Established under an executive order by former President Barack Obama, the DACA protects those who were brought into the United States as children of immigrants. By no choice of their own, these undocumented immigrants, under the age of 30, were raised in the U.S. after they arrived as children. These children, also known as Dreamers, were protected under DACA from fear of deportation and granted a two-year period for work or school.  

If DACA is taken away, almost 800,000 individuals will lose the guarantee of schooling, jobs, family and peace of mind. These young immigrants are tax-paying, law-abiding people, who want to work, live and serve in a country where many take those privileges for granted. This program should not be confused with one that grants amnesty, because DACA does not grant citizenship. Instead, it offers individuals a period to start a foundation for a meaningful life.
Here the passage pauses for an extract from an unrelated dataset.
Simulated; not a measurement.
{"formula": "Ba3Ho2Cu2PtO10", "space_group": "C2/m", "property": "relaxed structure and formation energy", "method": {"name": "r²SCAN+U (U = 3 eV on Cu)", "program": "our DFT code", "known_error": "On oxides, oxysalts and halides of mono- and divalent Cu in our tests, each left out of the fit of its elements' energies, it missed measured formation enthalpies by 0.02 eV per atom on average. Its competing phases and elements may have used one too. Put on one zero, their energies agreed within 0.13 meV per atom in nine of ten, but about one magnetic run in fifty ended in another state."}, "notes": ["A learned potential took the relaxation's first steps, and DFT finished it. No distortion of lower symmetry was looked for, except any that an order of spins or orbitals brings, so the crystal may be unstable against one.", "The values with spin–orbit coupling rest on a further run, with no atom moved and the spins started along c. All the others leave it out.", "The hull is built from a list of measured and predicted phases of these elements, in the same method. Most of those were relaxed by a learned potential and then loosely by DFT, which in a few left the potential's cell as it was.", "The energies of the metals with a U, and of O₂, F₂ and Cl₂, each have a shift that is fitted to measured formation enthalpies.", "A label such as Ba1 counts that element's sites, in the structure's order.", "Our list of phases has no other structure of this formula, so none was compared.", "Ho is calculated as trivalent, with its 4f electrons held in the core, so their moment and levels are left out. Its PAW file is pslibrary's, regenerated with an added f projector that was set by agreement with VASP.", "Holding 4f in the core leaves false steps in formation energy from one lanthanide to the next. In our tests against measurement, and relative to La₂O₃, the sesquioxides in plain r²SCAN are bound too weakly by 0.4 eV for each Pr, 0.25 for Nd and 0.1 for Sm, and too strongly by up to 0.1 for Tb to Er and 0.2 for Tm. Gd's and Lu's, with 4f in the valence, are 0.15 and 0.2 too weak on that scale. The steps are smaller in alloys. The energy above the hull mostly cancels these steps. A frozen 4f shell overstates the lanthanides' contraction. In our r²SCAN tests against measured cells, insulators' volumes were typically 2% too large with Pr or Nd and 1 to 2% too small with Dy to Tm, against 0.5% too large with Y, La or Lu.", "In our tests on ten oxides and oxychlorides of divalent Cu, the gap in r²SCAN with a U missed measured ones by 0.4 eV on average, and was from 1.0 too narrow to 0.4 too wide.", "With spin–orbit coupling a gap in r²SCAN+U is usually too narrow, so it needn't be nearer the real one than the gap without.", "Its values with spin–orbit coupling are our DFT code's without it, plus the changes that VASP finds in r²SCAN+U, since our DFT code can't add it with our PAW files that hold 4f electrons in the core.", "r²SCAN+U can choose the wrong magnetic order, or give one to a crystal that really has none.", "Where Cu is beyond divalent, the gap and the moments can be false: r²SCAN with a U gave both to LaCuO₃, whose films are paramagnetic metals (Wang et al., arXiv:2504.07369, 2025)."], "caution": "Some of these results are doubtful; see the notes after them.", "structure": {"cell": {"a": 12.464, "b": 5.811, "c": 7.364, "beta": 105.7}, "sites": [["Ba", "2a", 0, 0, 0], ["Ba", "4i", 0.1522, 0, 0.5374], ["Ho", "4i", 0.3107, 0, 0.1259], ["Cu", "4i", 0.4092, 0, 0.797], ["Pt", "2d", 0, 0.5, 0.5], ["O", "4i", 0.3333, 0, 0.4521], ["O", "8j", 0.0184, 0.2802, 0.7199], ["O", "8j", 0.1836, 0.2707, 0.1268]], "relaxed_in": "r²SCAN+U (U = 3 eV on Cu)", "before_relaxation": {"source": "a calculated one from the Materials Project", "space_group": "C2/m", "cell": {"a": 12.587, "b": 5.858, "c": 7.486, "beta": 105.6}, "sites": [["Ba", "2a", 0, 0, 0], ["Ba", "4i", 0.1528, 0, 0.538], ["Ho", "4i", 0.3112, 0, 0.1257], ["Cu", "4i", 0.4099, 0, 0.8005], ["Pt", "2d", 0, 0.5, 0.5], ["O", "4i", 0.3327, 0, 0.4481], ["O", "8j", 0.0182, 0.2799, 0.7195], ["O", "8j", 0.1841, 0.2707, 0.125]]}}, "values": {"formation_energy_eV_per_atom": -2.514, "energy_above_hull_meV_per_atom": 0, "band_gap_eV": 1.79, "gap_is_direct": false, "least_direct_gap_eV": 1.82, "density_g_per_cm3": 7.92, "volume_Å3_per_atom": 14.26, "magnetic_order_without_4f_moments": "antiferromagnetic", "kind_of_order_is_decided_in_this_method": true, "net_moment_without_4f_moments_μB_per_formula_unit": 0.0, "formation_energy_with_spin_orbit_eV_per_atom": -2.512, "band_gap_with_spin_orbit_eV": 1.68, "dimensions_of_bonding": 3, "is_polar": false, "nearest_neighbours_Å": {"Cu–O": 1.94, "Pt–O": 2.01, "Ho–O": 2.23, "Ba–O": 2.5}, "neighbours": {"Ba1": "8 O (4 at 2.69 and 4 at 2.73 Å) [BaO₈ cube]", "Ba2": "9 O (1 at 2.50 and 8 at 2.91 to 3.06 Å) [2 more O at 3.52 Å]", "Ho": "7 O at 2.23 to 2.48 Å", "Cu": "5 O (2 at 1.94, 2 at 2.06 and 1 at 2.46 Å) [distorted CuO₅ square pyramid]", "Pt": "6 O (2 at 2.01 and 4 at 2.03 Å) [PtO₆ octahedron, angles 78 to 102°]", "O1": "1 Pt at 2.01 Å, 1 Ho at 2.34 Å, 1 Cu at 2.46 Å and 3 Ba (1 at 2.50 and 2 at 2.91 Å)", "O2": "1 Pt at 2.03 Å, 1 Cu at 2.06 Å (Pt–O–Cu 84°), 1 Ho at 2.48 Å and 3 Ba (1 at 2.69, 1 at 2.91 and 1 at 2.93 Å)", "O3": "1 Cu at 1.94 Å, 2 Ho at 2.23 and 2.30 Å and 2 Ba at 2.73 and 3.06 Å"}, "shortest_distances_of_other_pairs_Å": {"Cu–Pt": 2.72, "Ho–Cu": 3.0, "Ho–Pt": 3.1, "Cu–Cu": 3.23, "Ba–Cu": 3.26, "Ba–Pt": 3.44, "Ho–Ho": 3.56, "Ba–Ba": 3.68, "Ba–Ho": 3.73}, "lowest_mixture_of_other_formulas": [{"formula": "Ba2Ho2CuPtO8", "space_group": "Pnma", "share_of_atoms": 0.389, "formation_energy_eV_per_atom": -2.67, "structure_is_from": "the Materials Project"}, {"formula": "Ba3CuPtO6", "space_group": "C2/c", "share_of_atoms": 0.306, "formation_energy_eV_per_atom": -2.106, "structure_is_by_analogy": true}, {"formula": "BaHo2CuO5", "space_group": "Pnma", "share_of_atoms": 0.25, "formation_energy_eV_per_atom": -3.116, "structure_is_from": "the Materials Project"}, {"formula": "CuO", "space_group": "C2/c", "share_of_atoms": 0.056, "formation_energy_eV_per_atom": -0.813, "structure_is_from": "the Materials Project"}], "energy_above_that_mixture_meV_per_atom": -8}, "notes_on_the_results": {"notes": ["The formation energy is relative to bcc Ba, hcp Ho (taken without spin, though weak 5d moments would lower it by about 20 meV per atom), Cu's fitted energy, fcc Pt and O₂'s fitted energy.", "The relaxed crystal is itself among the listed phases, one from the Materials Project, and the Materials Project or the COD lists a sample in its space group.", "Occupations of the d shells' natural orbitals, out of 1 for each spin, with U = 3 eV on Cu: Cu, majority 1.00 × 3, 0.99, 0.98 and minority 1.00 × 3, 0.97, 0.42.", "The electrons with a U may settle in several states, and this is the lowest that a search found in this cell.", "The band gap is indirect, from Γ to a point near k = (0.98, 0.31, −0.03). The least direct gap lies at the zone-boundary point k = (1, 0, 0). Here k is in the reciprocal axes of the conventional cell.", "In VASP's r²SCAN+U, the gap with spin–orbit coupling is 1.98 eV, against 2.09 eV without it. Its band edges weren't searched for again with spin–orbit coupling, so its gap with that may be too wide. VASP's runs for spin–orbit coupling didn't start from its filling of the orbitals, and with a U they may have ended in others."]}, "run_times": {"relaxation_and_ground_state": ["The learned potential PET-OMat, first guess at the structure, which DFT may not use (18 atoms): 11 s on 4 vCPUs (AMD EPYC).", "Our DFT code, r²SCAN+U single point, 10 runs (18 atoms): from 12 s (36 k-points, light settings) to 33 s (36 k-points, spin-polarised, light settings) on 4 vCPUs (AMD EPYC), summing to 3.8 min.", "Our DFT code, r²SCAN+U single point, 12 runs (spin-polarised): from 14 s (36 atoms, 18 k-points, light settings) to 37 s (18 atoms, 162 k-points) on 16 vCPUs (AMD EPYC), summing to 3.8 min.", "Our DFT code, r²SCAN+U search for the lowest filling of the orbitals, 2 runs (18 atoms, 15 k-points, spin-polarised, light settings): 23 to 39 s each on 4 vCPUs (AMD EPYC).", "Our DFT code, r²SCAN+U relaxation (18 atoms, 36 k-points, spin-polarised, 6 steps): 23 s on 16 vCPUs (AMD EPYC).", "Our DFT code, r²SCAN+U single point with band energies, 2 runs (18 atoms, 162 k-points, spin-polarised): 41 s (bands at 34 k-points) and 65 s (bands at 107 k-points) on 16 vCPUs (AMD EPYC)."]}}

Opponents will argue that these immigrants are stealing jobs and not contributing to society. If this was true, then areas where immigrants are more plentiful should show higher rates of unemployment. According to a study by the Immigration Policy Center and the American Community Survey in 2011, there is no relationship between unemployment rates and the presence of immigrants that is statistically significant.

What is statistically significant is the amount of money that will be lost when 800,000 undocumented immigrants are suddenly ripped from their homes and workplaces. According to a CNN article, ending DACA would cost employers nearly $2 billion dollars over the span of two years, cost the federal government $60 billion to immediately deport 800,000 people, and risk a $280 billion hit to the economy’s expected 10-year growth.  

These Dreamers are young people who have gone to school and learned the professional skills needed in workplaces across the nation. Losing these 800,000 individuals means losing 800,000 trained minds and unique skill sets that could benefit our nation. They earn degrees to obtain jobs, which grant them pay checks that they spend in benefit of the American economy.

DACA was established through executive order because it was “basic decency” according to Obama in his statement on the policy. Whether an executive order such as this is unconstitutional has yet to be decided by the Supreme Court. However, this does not change the fact that the repeal is now passing through Congress. This is the chance for our government to lawfully establish a program that will help, not abandon these people.

It is time for our nation to stop trying to divide itself. These are working, tax paying individuals who arrived in this nation through no fault of their own. There is no reason that our nation should not extend its gratitude and privileges of education, work and safety to those brought and raised here. The Dreamers do not deserve a life of fear, and Congress should keep this in mind when deciding on the new immigration law.